* _PASSAGE PROVIDED_
= = =

Posted on the January 30th, 2011 under Jokes,Nyeff Nyeff by

Photo taken by Justin Hartman

I have never really been a huge fan of cricket. Sure I played the game at school and I quite enjoyed playing it, but sitting all day watching a test game is almost like watching a cake bake in the oven. My philosophy on cricket is quite similar to my philosophy on Formula 1 racing, just watch the first five minutes and the last five minutes. It is then very strange that in the last two weeks I have watched two live cricket matches.

The first game was in Johannesburg on Saturday 15 January between South Africa and India. I was fortunate to have been invited to a box suite at Wanderers by my friend Prince, which meant free food and free drinks. I took advantage… I realised something really important about cricket, it’s much funner to watch from a box where there is snacks, booze and a flat screen TV for the replays. To be realistic, I think I actually watched more of the game on the flat screen then out the window.

= = =

* _YOUR TASK_
Decide whether each of these statements agrees with the blog post about watching cricket, answering yes or no and quoting the words that settle it.
1. The writer has always been a huge fan of cricket.
2. The game on Saturday 15 January was between South Africa and India.
3. The writer had to pay for food and drinks in the box suite at Wanderers.

* _DATA EXTRACTS_

= = =

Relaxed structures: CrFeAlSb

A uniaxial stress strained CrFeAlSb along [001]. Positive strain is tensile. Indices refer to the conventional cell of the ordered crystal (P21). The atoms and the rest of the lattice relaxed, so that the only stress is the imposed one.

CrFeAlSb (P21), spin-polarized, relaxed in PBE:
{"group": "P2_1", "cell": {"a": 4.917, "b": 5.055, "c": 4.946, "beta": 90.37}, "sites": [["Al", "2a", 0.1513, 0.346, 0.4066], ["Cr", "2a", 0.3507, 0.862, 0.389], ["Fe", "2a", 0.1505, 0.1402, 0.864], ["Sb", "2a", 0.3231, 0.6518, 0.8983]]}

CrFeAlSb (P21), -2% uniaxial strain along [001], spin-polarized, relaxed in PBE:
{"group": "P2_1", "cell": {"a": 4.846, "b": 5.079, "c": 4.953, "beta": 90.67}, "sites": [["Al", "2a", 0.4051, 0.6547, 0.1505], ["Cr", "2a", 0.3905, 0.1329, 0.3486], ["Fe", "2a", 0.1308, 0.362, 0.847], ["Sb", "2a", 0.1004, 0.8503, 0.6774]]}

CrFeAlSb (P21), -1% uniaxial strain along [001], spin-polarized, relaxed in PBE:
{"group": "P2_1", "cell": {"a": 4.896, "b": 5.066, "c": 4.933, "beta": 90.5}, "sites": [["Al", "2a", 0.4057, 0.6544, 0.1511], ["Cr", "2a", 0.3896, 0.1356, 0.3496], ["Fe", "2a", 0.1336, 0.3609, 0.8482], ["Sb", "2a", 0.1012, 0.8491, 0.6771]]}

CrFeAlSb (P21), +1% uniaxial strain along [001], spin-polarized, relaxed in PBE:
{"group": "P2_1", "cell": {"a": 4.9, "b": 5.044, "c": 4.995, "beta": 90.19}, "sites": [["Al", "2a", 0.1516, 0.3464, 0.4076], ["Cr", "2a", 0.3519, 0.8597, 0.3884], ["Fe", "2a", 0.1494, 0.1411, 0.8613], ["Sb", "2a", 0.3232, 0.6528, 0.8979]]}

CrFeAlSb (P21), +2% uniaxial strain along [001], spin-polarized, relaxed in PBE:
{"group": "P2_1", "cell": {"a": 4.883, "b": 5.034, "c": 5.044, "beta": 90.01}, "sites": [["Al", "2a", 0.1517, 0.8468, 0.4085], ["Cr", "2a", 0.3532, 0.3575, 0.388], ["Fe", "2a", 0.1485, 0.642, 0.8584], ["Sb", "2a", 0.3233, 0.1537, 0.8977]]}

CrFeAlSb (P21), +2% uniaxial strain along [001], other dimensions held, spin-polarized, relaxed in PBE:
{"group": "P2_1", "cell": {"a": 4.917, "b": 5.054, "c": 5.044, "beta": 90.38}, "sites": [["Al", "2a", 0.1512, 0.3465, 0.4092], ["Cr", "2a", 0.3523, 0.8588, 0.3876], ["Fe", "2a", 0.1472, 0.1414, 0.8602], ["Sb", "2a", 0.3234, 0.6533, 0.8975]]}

= = =

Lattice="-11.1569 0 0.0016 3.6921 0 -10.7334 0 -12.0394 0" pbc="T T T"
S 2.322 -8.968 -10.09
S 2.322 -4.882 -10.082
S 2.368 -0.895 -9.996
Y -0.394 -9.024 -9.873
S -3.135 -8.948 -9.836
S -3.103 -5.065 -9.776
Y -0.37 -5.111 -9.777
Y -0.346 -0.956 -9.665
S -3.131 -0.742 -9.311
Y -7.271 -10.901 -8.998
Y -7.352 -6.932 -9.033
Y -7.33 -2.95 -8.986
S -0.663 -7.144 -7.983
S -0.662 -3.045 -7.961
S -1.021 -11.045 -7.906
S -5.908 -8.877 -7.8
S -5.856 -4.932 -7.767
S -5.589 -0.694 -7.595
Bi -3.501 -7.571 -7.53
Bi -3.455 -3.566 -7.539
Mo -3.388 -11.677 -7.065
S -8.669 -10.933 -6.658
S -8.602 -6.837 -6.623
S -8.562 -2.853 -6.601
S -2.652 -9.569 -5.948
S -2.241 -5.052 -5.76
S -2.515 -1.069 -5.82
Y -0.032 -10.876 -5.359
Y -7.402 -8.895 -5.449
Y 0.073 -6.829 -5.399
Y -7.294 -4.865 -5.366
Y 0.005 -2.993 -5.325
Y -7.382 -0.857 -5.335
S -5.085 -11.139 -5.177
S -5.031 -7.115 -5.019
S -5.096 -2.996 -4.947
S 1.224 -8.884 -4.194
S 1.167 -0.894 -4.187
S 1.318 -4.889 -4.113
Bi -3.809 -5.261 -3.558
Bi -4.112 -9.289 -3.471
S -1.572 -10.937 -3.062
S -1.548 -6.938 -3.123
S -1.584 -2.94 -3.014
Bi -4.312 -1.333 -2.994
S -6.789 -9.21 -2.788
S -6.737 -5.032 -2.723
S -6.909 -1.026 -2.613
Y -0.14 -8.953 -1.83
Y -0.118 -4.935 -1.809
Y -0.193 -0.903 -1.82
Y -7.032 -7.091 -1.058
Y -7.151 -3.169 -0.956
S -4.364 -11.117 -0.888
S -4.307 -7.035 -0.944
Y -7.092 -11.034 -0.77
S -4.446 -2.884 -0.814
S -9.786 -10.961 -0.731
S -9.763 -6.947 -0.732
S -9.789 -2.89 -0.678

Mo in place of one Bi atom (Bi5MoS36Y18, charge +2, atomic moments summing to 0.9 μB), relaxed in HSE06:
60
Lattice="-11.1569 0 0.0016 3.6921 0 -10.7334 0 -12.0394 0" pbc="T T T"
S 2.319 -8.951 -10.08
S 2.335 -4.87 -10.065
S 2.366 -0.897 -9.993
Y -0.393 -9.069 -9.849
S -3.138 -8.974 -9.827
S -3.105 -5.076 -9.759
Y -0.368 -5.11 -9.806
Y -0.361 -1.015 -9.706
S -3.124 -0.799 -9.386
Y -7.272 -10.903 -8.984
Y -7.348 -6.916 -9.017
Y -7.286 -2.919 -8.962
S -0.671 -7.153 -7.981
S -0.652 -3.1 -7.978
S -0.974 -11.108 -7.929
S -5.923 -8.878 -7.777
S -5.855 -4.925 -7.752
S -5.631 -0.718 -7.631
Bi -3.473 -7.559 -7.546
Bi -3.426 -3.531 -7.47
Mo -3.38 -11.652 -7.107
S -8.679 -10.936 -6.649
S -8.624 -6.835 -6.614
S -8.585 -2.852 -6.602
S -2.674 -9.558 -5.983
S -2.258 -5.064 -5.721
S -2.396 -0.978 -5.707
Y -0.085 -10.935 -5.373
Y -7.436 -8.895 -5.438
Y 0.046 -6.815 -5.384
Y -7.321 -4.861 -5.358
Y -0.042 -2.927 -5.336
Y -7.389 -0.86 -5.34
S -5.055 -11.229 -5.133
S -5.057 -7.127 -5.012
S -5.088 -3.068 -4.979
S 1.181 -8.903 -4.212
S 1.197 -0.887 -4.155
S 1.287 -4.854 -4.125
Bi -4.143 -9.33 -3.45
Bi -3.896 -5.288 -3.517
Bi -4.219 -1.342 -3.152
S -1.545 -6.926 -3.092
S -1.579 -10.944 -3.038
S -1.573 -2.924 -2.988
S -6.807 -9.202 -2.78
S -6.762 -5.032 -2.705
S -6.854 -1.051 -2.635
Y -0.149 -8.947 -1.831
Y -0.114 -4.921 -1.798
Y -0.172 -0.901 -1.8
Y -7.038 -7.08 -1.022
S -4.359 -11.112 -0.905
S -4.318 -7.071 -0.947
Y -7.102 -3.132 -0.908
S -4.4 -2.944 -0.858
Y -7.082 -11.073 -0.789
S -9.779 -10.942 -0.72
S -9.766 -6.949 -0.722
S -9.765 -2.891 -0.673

= = =

* _REPLY_
1. No: "I have never really been a huge fan of cricket."
2. Yes: "The first game was in Johannesburg on Saturday 15 January between South Africa and India."
3. No: "which meant free food and free drinks"